Delisle, 41, pleaded guilty in a Halifax court last week to breach of trust and two counts of passing information to a foreign entity between July 2007 and Jan. 13, 2011. The offences happened in Ottawa and Kingston, Ont., and Halifax and Bedford, N.S., where he lived.

Although Delisle entered the guilty pleas and the pleas were accepted by Justice Patrick Curran, the Department of National Defence said the court "has not yet found him guilty of the offences." It's possible the defence department will attempt to recover back pay once Delisle is sentenced.

Delisle's sentencing has been set for Jan. 10 and Jan. 12.

The only time a Canadian Forces member was stripped of his Queen's commission was in the case of convicted murderer Russell Williams, who was stripped of his rank as colonel and denied severance pay.

Williams was also stripped of his medals, with his pay terminated and recovered from the date of his arrest. That did not happen until after he was sentenced for his crimes.

Only the Queen or her representative in Canada, the Governor General, can strip an officer of his or her commission.

Delisle walked into the Russian Embassy in Ottawa in 2007 and offered to sell secrets to that country's military intelligence agency, beginning an espionage career that lasted almost four years.

Delisle was posted to the security unit HMCS Trinity, an intelligence facility at the naval dockyard in Halifax. It tracks vessels entering and exiting Canadian waters via satellites, drones and underwater devices.
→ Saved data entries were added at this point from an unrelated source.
H 1.397 2.37 6.221
H 5.891 4.253 6.189
H 11.44 11.547 6.236
O 0.269 11.59 6.618
O 0.771 2.226 6.933
O 8.161 3.645 7.092
H 10.634 4.226 7.212
Si 6.606 3.958 7.436
Si 6.571 8.685 7.449
Si 0.771 0.764 7.654
O 7.192 10.182 7.744
H 2.94 4.14 7.884
Si 9.444 3.98 8.027
O 5.941 2.668 8.148
O 7.549 7.546 8.092
O 5.076 8.57 8.086
O 2.237 0.405 8.21
O 6.488 5.182 8.481
O 9.145 0.083 8.704
O 11.695 0.874 8.784
O 9.067 5.368 8.81
O 3.884 10.753 8.875
O 9.703 2.679 8.951
Si 7.654 6.183 8.968
Si 7.948 10.878 9
Si 3.326 0.06 9.346
Si 10.2 1.178 9.301
Si 4.285 9.267 9.312
O 8.806 9.659 9.647
O 2.968 8.441 9.835
O 6.863 11.426 10.101
O 5.329 9.28 10.562
O 2.308 11.819 10.685
Si 3.018 4.296 9.329
O 3.021 5.891 9.462
O 4.473 1.163 9.66
Si 5.366 2.512 9.669
O 4.385 3.744 9.991
O 1.802 3.598 10.144
O 7.308 6.462 10.518
Si 2.854 7.021 10.573
O 6.533 2.619 10.809
O 10.324 1.09 10.903
Si 9.201 9.484 11.214
O 1.405 6.787 11.271
O 11.727 3.264 11.529
O 10.672 10.042 11.493
O 4.134 7.031 11.582
Si 1.297 3.309 11.658
O 9.022 7.968 11.719
Si 7.09 11.467 11.716
O 9.031 3.166 11.844
Si 10.459 2.345 11.919
Si 4.969 8.4 11.917
Si 7.58 2.412 12.032
Si 7.676 7.093 11.951
Si 2.005 0.292 12.135
O 7.934 0.845 12.069
O 8.164 10.343 12.096
O 1.968 1.927 12.208
O 0.315 11.835 12.342
O 6.408 7.962 12.518
O 1.69 4.572 12.633
Si 1.157 6.114 12.73
O 5.86 11.264 12.745
Si 11.407 10.634 12.806
O 3.977 9.244 12.87
O 8.002 5.968 13.041
O 11.695 6.113 13.334
O 0.228 9.367 13.323
O 2.74 11.613 13.259
O 10.73 1.859 13.415
O 7.081 2.765 13.534
O 1.916 7.173 13.721
H 9.206 3.87 13.8
O 10.368 11.289 13.874
Si 3.358 10.279 13.957
Si 1.129 8.481 14.328
Si 5.967 11.249 14.41
Si 10.331 0.746 14.524
Si 8.493 5.785 14.582
O 9.142 4.287 14.668
H 7.078 9.128 14.743
H 8.288 10.406 14.714
O 6.218 0.733 14.921
O 8.775 1.039 14.883
Si 7.367 1.875 14.911
Si 11.305 6.434 14.913
O 2.263 9.488 14.873
O 9.726 6.803 14.952
O 4.535 10.705 14.953
C 7.289 10.152 15.058
H 6.205 5.594 15.441
O 0.07 7.815 15.38
H 11.482 4.11 15.705
C 7.111 6.12 15.745
H 6.895 7.191 15.744
O 11.307 1.024 15.761
C 11.848 5.083 16.033
H 0.892 5.052 16.072
H 7.279 10.19 16.151
H 6.27 3.478 16.393
H 11.34 9.141 16.383
C 7.137 2.822 16.467
H 11.259 0.524 16.6
H 8.008 3.412 16.74
O 11.15 10.032 16.71
H 7.357 5.833 16.768
H 11.489 5.262 17.05
H 1.592 10.828 17.183
H 6.933 2.1 17.26
H 9.477 7.675 17.392
H 1.465 8.276 17.402
H 11.299 2.518 17.92
H 9.052 1.416 18.043
H 3.124 10.823 18.055
H 7.351 8.703 18.208
C 2.04 10.861 18.178
H 3.01 8.271 18.257
Si 11.003 10.345 18.293
O 10.999 11.979 18.255
C 9.77 7.487 18.428
C 1.93 8.36 18.384
H 10.861 7.482 18.498
H 1.776 11.81 18.648
H 9.411 6.495 18.71
C 11.512 2.186 18.937
O 9.594 9.863 18.943
H 0.539 2.022 19.026
H 1.581 7.532 19.006
C 1.573 9.69 19.033
C 9.254 1.105 19.068
C 10.752 0.904 19.248
C 7.655 8.543 19.244
O 0.136 9.715 19.214
H 8.72 0.174 19.264
C 9.174 8.545 19.352
H 11.222 2.974 19.634
H 7.246 7.591 19.585
H 8.885 1.877 19.746
H 7.236 9.343 19.856
H 3.256 9.717 20.39
C 2.166 9.777 20.433
C 11.087 0.405 20.647
H 0.11 0.225 20.742
C 9.619 8.328 20.792
H 10.706 8.385 20.863
H 1.889 10.72 20.905
H 10.373 11.517 20.868
H 1.794 8.959 21.051
H 9.291 7.351 21.152
H 10.795 1.153 21.386
H 9.186 9.096 21.437

A slab (C16H48O60Si30), relaxed in r2SCAN+rVV10 with the first 34 atoms held:
154
Lattice="12.0481 0 0 -0.1842 12.0409 0 0 0 35" pbc="T T F"
H 6.495 8.504 6
H 1.397 2.37 6.221
H 5.891 4.253 6.189
H 11.44 11.547 6.236
O 0.269 11.59 6.618
O 0.771 2.226 6.933
O 8.161 3.645 7.092
H 10.634 4.226 7.212
Si 6.606 3.958 7.436
Si 6.571 8.685 7.449
Si 0.771 0.764 7.654
O 7.192 10.182 7.744
H 2.94 4.14 7.884
Si 9.444 3.98 8.027
O 5.941 2.668 8.148
O 7.549 7.546 8.092
O 5.076 8.57 8.086
O 2.237 0.405 8.21
O 6.488 5.182 8.481
O 9.145 0.083 8.704
O 11.695 0.874 8.784
O 9.067 5.368 8.81
O 3.884 10.753 8.875
O 9.703 2.679 8.951
Si 7.654 6.183 8.968
Si 7.948 10.878 9
Si 3.326 0.06 9.346
Si 10.2 1.178 9.301
Si 4.285 9.267 9.312
O 8.806 9.659 9.647
O 2.968 8.441 9.835
O 6.863 11.426 10.101
O 5.329 9.28 10.562
O 2.308 11.819 10.685
Si 3.015 4.297 9.331
O 3.013 5.892 9.466
O 4.473 1.164 9.66
Si 5.366 2.514 9.67
O 4.384 3.746 9.989
O 1.803 3.598 10.151
O 7.311 6.461 10.52
Si 2.851 7.023 10.577
O 6.53 2.624 10.814
O 10.32 1.085 10.903
Si 9.208 9.484 11.21
O 1.404 6.794 11.281
O 11.724 3.257 11.532
O 10.687 10.025 11.478
O 4.136 7.03 11.581
Si 1.295 3.311 11.665
O 9.023 7.971 11.72
Si 7.092 11.467 11.712
O 9.034 3.162 11.848
Si 10.459 2.337 11.922
Si 4.968 8.4 11.918
Si 7.579 2.415 12.037
Si 7.678 7.096 11.953
Si 2.006 0.29 12.136
O 7.926 0.847 12.075
O 8.176 10.351 12.089
O 1.966 1.926 12.213
O 0.318 11.827 12.341
O 6.409 7.964 12.519
O 1.674 4.576 12.641
Si 1.147 6.124 12.741
O 5.854 11.257 12.73
Si 11.417 10.616 12.795
O 3.973 9.24 12.872
O 8.018 5.978 13.046
O 11.681 6.134 13.338
O 0.234 9.359 13.331
O 2.74 11.608 13.261
O 10.733 1.841 13.415
O 7.094 2.771 13.544
O 1.913 7.174 13.734
H 9.213 3.872 13.794
O 10.36 11.264 13.85
Si 3.351 10.273 13.962
Si 1.12 8.476 14.358
Si 5.96 11.25 14.393
Si 10.329 0.716 14.51
Si 8.503 5.784 14.587
H 8.267 10.367 14.56
O 9.179 4.298 14.66
O 6.212 0.734 14.904
O 8.776 1.018 14.873
Si 7.375 1.862 14.911
Si 11.307 6.446 14.927
H 7.043 9.13 14.854
O 2.261 9.489 14.887
O 4.537 10.701 14.95
O 9.718 6.816 14.995
C 7.305 10.176 15.029
H 6.244 5.433 15.446
O 0.069 7.812 15.403
H 11.608 4.084 15.539
O 11.318 0.957 15.747
C 7.089 6.064 15.726
H 6.763 7.104 15.652
C 11.835 5.045 16.001
H 7.416 10.346 16.101
H 0.864 5.104 16.181
H 9.901 9.192 16.435
C 7.167 2.775 16.489
H 6.219 3.315 16.502
H 11.21 0.46 16.583
H 7.978 3.463 16.705
H 7.344 5.866 16.768
O 10.189 10.049 16.757
H 11.333 5.076 16.97
H 7.127 2.02 17.278
H 7.267 8.706 17.577
H 0.565 9.555 17.709
H 9.917 2.28 17.786
H 11.102 7.53 17.763
H 5.901 10.832 17.757
H 0.364 2.053 17.853
O 10.783 11.953 18.225
Si 9.942 10.553 18.284
O 8.397 10.901 18.632
C 7.357 8.695 18.664
C 9.857 1.96 18.827
C 11.355 7.376 18.812
H 1.681 8.795 18.846
C 0.78 9.406 18.768
C 6.041 10.823 18.839
C 0.303 1.72 18.89
H 0.173 6.712 18.854
H 8.284 8.189 18.941
H 8.908 1.445 18.982
H 1.13 1.034 19.084
H 6.52 8.12 19.064
C 11.019 1.032 19.151
C 7.334 10.116 19.219
H 0.98 10.377 19.223
H 6.062 11.855 19.193
H 10.517 6.89 19.315
H 5.183 10.32 19.289
O 10.47 9.518 19.419
H 0.41 2.588 19.542
H 9.888 2.844 19.467
C 11.669 8.711 19.473
C 10.943 0.526 20.584
C 7.517 10.111 20.732
H 10.001 0.008 20.769
H 11.579 11.88 20.794
C -0.078 8.522 20.953
H 8.474 9.659 20.997
H 0.796 7.882 21.086
H 7.489 11.132 21.116
H 6.715 9.544 21.21
H 11.011 1.369 21.275
H 0.12 9.485 21.425
H 11.118 8.061 21.454

A slab (C16H48O60Si30), relaxed in r2SCAN+rVV10 with the first 34 atoms held:
154
Lattice="12.0481 0 0 -0.1842 12.0409 0 0 0 35" pbc="T T F"
H 6.495 8.504 6
H 1.397 2.37 6.221
H 5.891 4.253 6.189
H 11.44 11.547 6.236
O 0.269 11.59 6.618
O 0.771 2.226 6.933
O 8.161 3.645 7.092
H 10.634 4.226 7.212
Si 6.606 3.958 7.436
Si 6.571 8.685 7.449
Si 0.771 0.764 7.654
O 7.192 10.182 7.744
H 2.94 4.14 7.884
Si 9.444 3.98 8.027
O 5.941 2.668 8.148
O 7.549 7.546 8.092
O 5.076 8.57 8.086
O 2.237 0.405 8.21
O 6.488 5.182 8.481
O 9.145 0.083 8.704
O 11.695 0.874 8.784
O 9.067 5.368 8.81
O 3.884 10.753 8.875
O 9.703 2.679 8.951
Si 7.654 6.183 8.968
Si 7.948 10.878 9
Si 3.326 0.06 9.346
Si 10.2 1.178 9.301
Si 4.285 9.267 9.312
O 8.806 9.659 9.647
O 2.968 8.441 9.835
O 6.863 11.426 10.101
O 5.329 9.28 10.562
O 2.308 11.819 10.685
Si 3.009 4.298 9.332
O 3 5.893 9.473
O 4.472 1.164 9.664
Si 5.365 2.517 9.67
O 4.379 3.745 9.989
O 1.795 3.6 10.153
O 7.307 6.471 10.513
Si 2.848 7.025 10.585
O 6.534 2.632 10.812
O 10.324 1.082 10.903
Si 9.206 9.484 11.211
O 1.411 6.799 11.308
O 10.685 10.034 11.47
O 11.725 3.252 11.557
O 4.14 7.028 11.579
Si 1.296 3.32 11.672
O 9.025 7.973 11.719
Si 7.093 11.465 11.714
Si 10.466 2.32 11.937
O 9.041 3.147 11.878
Si 4.975 8.394 11.915
Si 7.574 2.414 12.042
Si 7.683 7.091 11.951
Si 2.011 0.303 12.129
O 7.923 0.848 12.064
O 8.185 10.359 12.097
O 1.97 1.934 12.216
O 0.326 11.83 12.346
O 6.415 7.964 12.517
O 1.684 4.577 12.649
O 5.865 11.255 12.746
Si 1.16 6.125 12.77
Si 11.444 10.596 12.777
O 3.971 9.247 12.854
O 8.025 5.955 13.017
O 0.288 9.344 13.269
O 2.756 11.637 13.258
O 10.76 1.789 13.421
O 11.703 6.13 13.378
O 7.065 2.758 13.543
H 9.244 3.892 13.721
O 1.937 7.17 13.762
Si 3.35 10.283 13.931
O 10.424 11.217 13.895
Si 1.136 8.479 14.351
Si 5.979 11.24 14.409
Si 10.304 0.674 14.504
O 9.206 4.278 14.605
Si 8.504 5.758 14.567
H 8.277 10.359 14.723
O 8.761 0.995 14.822
H 7.048 9.1 14.777
O 6.21 0.724 14.928
Si 7.37 1.86 14.911
O 2.257 9.524 14.87
O 4.535 10.687 14.943
Si 11.293 6.493 14.955
O 9.7 6.81 14.965
C 7.274 10.127 15.069
H 6.259 5.313 15.362
O 0.051 7.877 15.387
H 6.696 7.001 15.631
C 7.068 5.976 15.675
H 11.413 4.2 15.847
O 11.125 0.851 15.888
H 11.9 0.308 16.033
H 0.88 5.097 16.09
C 11.838 5.169 16.107
H 4.661 9.171 16.133
H 7.254 10.172 16.161
C 7.257 2.752 16.506
H 6.302 3.268 16.616
H 8.068 3.458 16.655
H 7.303 5.779 16.72
O 4.748 8.402 16.711
H 11.544 5.417 17.13
H 3.134 10.894 17.191
H 7.311 1.988 17.285
H 5.095 0.6 17.467
H 2.738 7.076 17.486
H 4.964 5.898 17.568
H 9.064 9.72 17.633
H 9.276 7.247 17.694
O 6.927 8.214 18.111
Si 5.383 8.716 18.18
C 3.031 10.833 18.275
H 2.044 5.798 18.506
C 2.556 6.763 18.515
H 2.713 9.823 18.54
O 5.405 10.306 18.524
C 4.978 0.544 18.551
C 4.793 5.637 18.614
H 2.251 11.531 18.589
H 4.345 4.641 18.65
C 8.991 7.258 18.748
C 8.701 9.741 18.662
H 7.989 10.561 18.768
H 4.244 1.29 18.863
H 5.935 0.781 19.019
H 8.514 6.306 18.992
H 1.9 7.494 18.993
C 8.035 8.414 19.009
C 4.347 11.189 18.958
H 5.757 5.602 19.126
C 3.872 6.653 19.279
O 4.504 7.95 19.314
H 9.552 9.926 19.321
H 9.893 7.36 19.354
C 7.559 8.406 20.457
C 4.225 11.074 20.472
H 6.864 9.228 20.641
C 3.62 6.284 20.734
H 7.05 7.469 20.688
H 3.114 5.32 20.804
H 3.95 10.057 20.753
H 3.466 11.762 20.848
H 5.178 11.321 20.944
H 8.409 8.517 21.133
H 2.995 7.042 21.209
H 4.564 6.224 21.28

While there, he worked on a system called the Stone Ghost linking the "Five Eyes" allies: the United States, Britain, Australia, New Zealand and Canada. Delisle downloaded information onto a floppy disk and uploaded it to an email address for his Russian handlers.

He was paid between $2,800 and $3,000 a month by the Russians for the information.

The maximum sentence for communicating information to a foreign entity is life in prison.